In Delhi and Haryana, they are the undisputed market leader, Kumat says confidently. Along with Mumbai, these three regions account for 50 percent of sales. In Delhi and Mumbai, Kumat says, the company does Rs. 10 crore of sales monthly, a figure that is only growing.
Spreading the bets
The Delhi and Mumbai sales figure can lead you to assume that Prataap Snacks is striking it big in urban India, but that would be reading it all wrong. The company does not really care much about urban India, which shops at what are called A Class outlets.
"This 2 percent is worthless to us," says Kumat. What Kumat and Co. aim at are B, C, and D Class outlets. These outlets typically are in the lower class neighborhoods, where the consumption patterns did not merit the attention of larger players. These were underserved and Kumat went directly to these markets rather than the wholesale route. He talks of lower class neighborhoods in Delhi, where his maal is taken to shops on cycles-so narrow are the bylanes.
The distribution model Prataap has is slightly different from other players-instead of hiring their own staff, Kumat inked deals with 'super stockists.' These are distributor-entrepreneurs who can not only distribute, but also market the products in their region.

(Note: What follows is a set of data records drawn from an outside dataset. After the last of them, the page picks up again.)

DFT results

At the r²SCAN level, NaSc3S4 [P6_3/mmc] shows an elongation of the equilibrium shape of 1, a flatness of the equilibrium shape of 1.25, a mean surface energy of the equilibrium shape of 0.809 J/m², a formation energy of a 5 nm particle of -1.929 eV per atom and a sphericity of the equilibrium shape of 0.92.

At the HSE level, Ba<sub>7</sub>MgGe<sub>8</sub>O<sub>24</sub> [P1] shows a calculated least direct gap of 5.27 eV, a calculated band gap with spin-orbit coupling of 5.24 eV, a density of 4.78 g/cm³ and an energy above competing phases of 57 meV/atom.

According to r²SCAN, Sc<sub>12</sub>ZrAl<sub>3</sub> [P-6m2] has a shear modulus of 38 GPa and a Young's modulus of 95 GPa.

At the r²SCAN level, ZrMnSi [Pnma] shows an energy of formation of -0.77 eV/atom.

According to r²SCAN+rVV10, ordered ZnTe<sub>0.2</sub>Se<sub>0.8</sub> [I-4m2] has an elongation of the equilibrium shape of 1, a flatness of the equilibrium shape of 1.02, a share of the equilibrium shape on its main form of face of 67 %, a mean surface energy of the equilibrium shape of 0.50 J/m², a formation energy of a 5 nm particle of -0.657 eV per atom and a sphericity of the equilibrium shape of 0.905.

According to HSE, Ba3Ge2Se7 [P21/c] has a calculated band gap of 2.60 eV.

At the r²SCAN level, Ba<sub>3</sub>Ta<sub>2</sub>O<sub>8</sub> [R-3m] shows a density of 6.59 g/cm³, an energy above competing phases of 51 meV/atom and a cohesive energy of 6.68 eV/atom.

According to r²SCAN, Ag<sub>3</sub>Sn<sub>4</sub>Se<sub>8</sub> [C2/m] has an energy of formation of -0.32 eV/atom.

They also pay upfront and Prataap offers no credit. "It saves costs and we also benefit from their ownership of our products...25 percent of our revenue now comes without any sales support from our side," says Kumat. Prataap Snacks is also infamous amongst its peers for not resorting to some of the advertising and marketing tricks they play. They do none or very little advertising in stalls and do not pay for better product placements. Only recently have they pushed advertising on children's channels, and giving product offers.

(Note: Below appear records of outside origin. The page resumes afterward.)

TiPt2S3Se3 [Cm], -0.75% biaxial strain in the (001) plane; RS-DDH; calculated band gap 0.90 eV
rhombohedral SbSeBr [R3m]; LDA; volume 28.4 Å³ per atom
MgY2Cu [P4mm], on the lattice of MgY2Ag; r²SCAN (remark: doubtful: two programs disagree under PBEsol); resistivity times mean free path, ρλ (along c) 46.08 10⁻¹⁶ Ω m²
tetragonal SrSiP [P4/nmm]; OFR2; density of states within about 0.2 eV of the Fermi level 0.299 states/eV per atom
ZrTi3Ta4Si4 [I4mm]; r2SCAN-L; calculated band gap 0.00 eV
orthorhombic ordered Sr0.5Ca0.5O [Pnma]; LDA; volume 15.0 Å³ per atom
tetragonal LaCu4Zn2 [I4/mmm]; PET-OMat-S (machine-learned potential); volume 15.8 Å³ per atom
orthorhombic ordered Sc0.25Ga0.25Al0.5N [Pmm2], +1.5% equibiaxial strain in (001); HSE06; calculated band gap 3.83 eV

'Banaate gaye, badhte gaye'
The company has roots in entrepreneurial doggedness. By his own admission, Kumat, an engineer by training, was a 'Trier.' He tried many a thing before he landed into the business of chip making. In 2003, Kumat and his brother Apurva approached Arvind Mehta, the latter's classmate and one of the more known faces in what is a small, informal network of businessmen in Indore. The three formed what would be known for many years hence as Prakash Snacks, with Mehta putting in the initial capital of Rs. 15 lakh, though progressively more capital was added. At first, they took the contract manufacturing route even as they bought a pellet making line. In 2004, the first of Yellow Diamond products came in to the market. Within a few months, the team realized that the real pie was in the potato chip market. "Worldwide, potato chips account for 70 percent of the snack food market. The same is true of India too," says Kumat.

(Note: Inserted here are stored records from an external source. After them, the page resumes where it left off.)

Simulation summary

Pb₂CaMoO₆ (space group #225); SevenNet-0 (machine-learned potential) (remark: without LO-TO splitting); ω_max(Γ) 792 cm-1
CdHgSeTe (space group #156); Stillinger-Weber (force field) (remark: without LO-TO splitting); ω_max(Γ) 240 cm-1
CaPbTi₂O₆ (space group #99); GGA-PBE (remark: without LO-TO splitting); ω_max(Γ) 851 cm-1
Heusler Ni₂TiAl; GGA-PBEsol (remark: without LO-TO splitting); ω_max(Γ) 328 cm-1
V₃PdCu₃In (space group #99); PET-MAD-S 1.6 (machine-learned potential) (remark: without LO-TO splitting); ω_max(Γ) 280 cm-1
In₄PAs₂Sb (space group #6); MACE-MPA-0 (machine-learned potential) (remark: without LO-TO splitting); ω_max(Γ) 292 cm-1
CsSrF3 (space group Pm-3m); PET-OMat-S (machine-learned potential) (remark: without LO-TO splitting); ω_max(Γ) 323 cm-1
niobium phosphide (NbP) (space group #109); MACE-MPA-0 (machine-learned potential) (remark: without LO-TO splitting); ω_max(Γ) 280 cm-1; vs experimental value: highest zone-centre phonon = 391 cm⁻¹ (single crystal, Raman at room temperature)
2H graphite (carbon), biaxially strained by +2% in the (0001) plane; r2SCAN+rVV10 (remark: without LO-TO splitting); ω_max(Γ) 1459 cm-1; vs experimental value: unstrained C (P63/mmc): highest zone-centre phonon = 1338 cm⁻¹ (polycrystal, UV Raman)
MgCoO₂ (space group #156); PET-OMat-S (machine-learned potential) (remark: not the ground state; without LO-TO splitting); ω_max(Γ) 511 cm-1
cubic perovskite cesium calcium chloride (space group #221), +3% biaxial strain in (110), no Poisson relaxation; r2SCAN+rVV10 (remark: without LO-TO splitting); ω_max(Γ) 254 cm-1
ordered CdS₀.₅Se₀.₅ (space group #156), under 2 GPa; GGA-PBEsol (remark: without LO-TO splitting); ω_max(Γ) 277 cm-1
Al2PSb (space group R3m), +2.4% shear strain between [1-100] and [11-20]; GGA-PBEsol (remark: without LO-TO splitting); ω_max(Γ) 418 cm-1
WC-type molybdenum phosphide; GGA-PBEsol (remark: without LO-TO splitting); ω_max(Γ) 412 cm-1; vs experimental value: highest zone-centre phonon = 409 cm⁻¹ (single crystal, Raman at room temperature)
Ge₂BiSc₃Te₈ (space group #6); PET-OMAD-S (machine-learned potential) (remark: without LO-TO splitting); ω_max(Γ) 258 cm-1
AlBN2 (space group Pmma), at 1.5 GPa; rev-vdW-DF2 (remark: without LO-TO splitting); ω_max(Γ) 1263 cm-1
Al2O3 (space group R3m), +2.4% uniaxial strain along [0001]; GGA-PBEsol (remark: without LO-TO splitting); ω_max(Γ) 871 cm-1; vs experimental value: unstrained Al2O3 (corundum, R-3c): highest zone-centre phonon = 751 cm⁻¹ (ceramic, Raman backscattering)
TaCu (space group #123); PET-OMat-S (machine-learned potential) (remark: without LO-TO splitting); ω_max(Γ) 203 cm-1
ordered Sn₀.₅Si₀.₅O₂ (space group #166); MACE-MPA-0 (machine-learned potential) (remark: without LO-TO splitting); ω_max(Γ) 1123 cm-1
CuAu-ordered In₀.₅Ga₀.₅Sb; GGA-PBEsol (remark: without LO-TO splitting); ω_max(Γ) 200 cm-1
Sr₂ZrPbO₆ (space group #87); SevenNet-0 (machine-learned potential) (remark: without LO-TO splitting); ω_max(Γ) 706 cm-1
ordered Sn₀.₇₅Si₀.₂₅O₂ (space group #71); revPBE (remark: without LO-TO splitting); ω_max(Γ) 747 cm-1
V₂Mo₂O₁₁ (space group #166); PBE+D3(BJ) (remark: without LO-TO splitting); ω_max(Γ) 992 cm-1
hcp scandium, under 3 GPa; GGA-PBE (remark: without LO-TO splitting); ω_max(Γ) 253 cm-1; vs experimental value: Sc (P63/mmc) at ambient pressure: highest zone-centre phonon = 230.5 cm⁻¹ (inelastic neutron scattering)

The company then got hold of a second, used line for Rs. 60 lakh and took a rented premise in the area the company is located now. In July 2004, the first chips started rolling off that line. "After that, everything just clicked. Banaate gaye, badhte gaye. [We grew as we made]," says Kumat. More lines were added. More states were entered.
Faster and wider
About four years ago, the company's founders came in touch with Sequoia Capital. Since then, Sequoia has invested more than $30 million for an undisclosed stake-funds that are being put to use to grow the firm faster and wider. VT Bharadwaj, Managing Director, Sequoia Capital, says that they are helping the firm with recruiting high quality talent as well as specific marketing and branding initiatives in line with what the company needs.
The firm has now moved into many other products like namkeen, pellets (remember Fryums?), rings and puffs. Production capacity has also grown towards Rs. 700 crore in value terms and two tons for chips in real terms. For other products, it has one ton production lines. Kumat now wants to go to Eastern and Southern India. Here, he expects strong competition from regional players, but is not too worried. He knows the market is shifting from to organized players. And there are not enough of them.
"India's 120 crore people are being served by just six snack food companies-Frito-Lay, Balaji, ITC, Parle, Haldiram's, and us. There is so much scope. So much demand. My biggest problem right now is that my distributors say that I am not supplying them fast enough!" Kumat tells us. A good problem to have, this.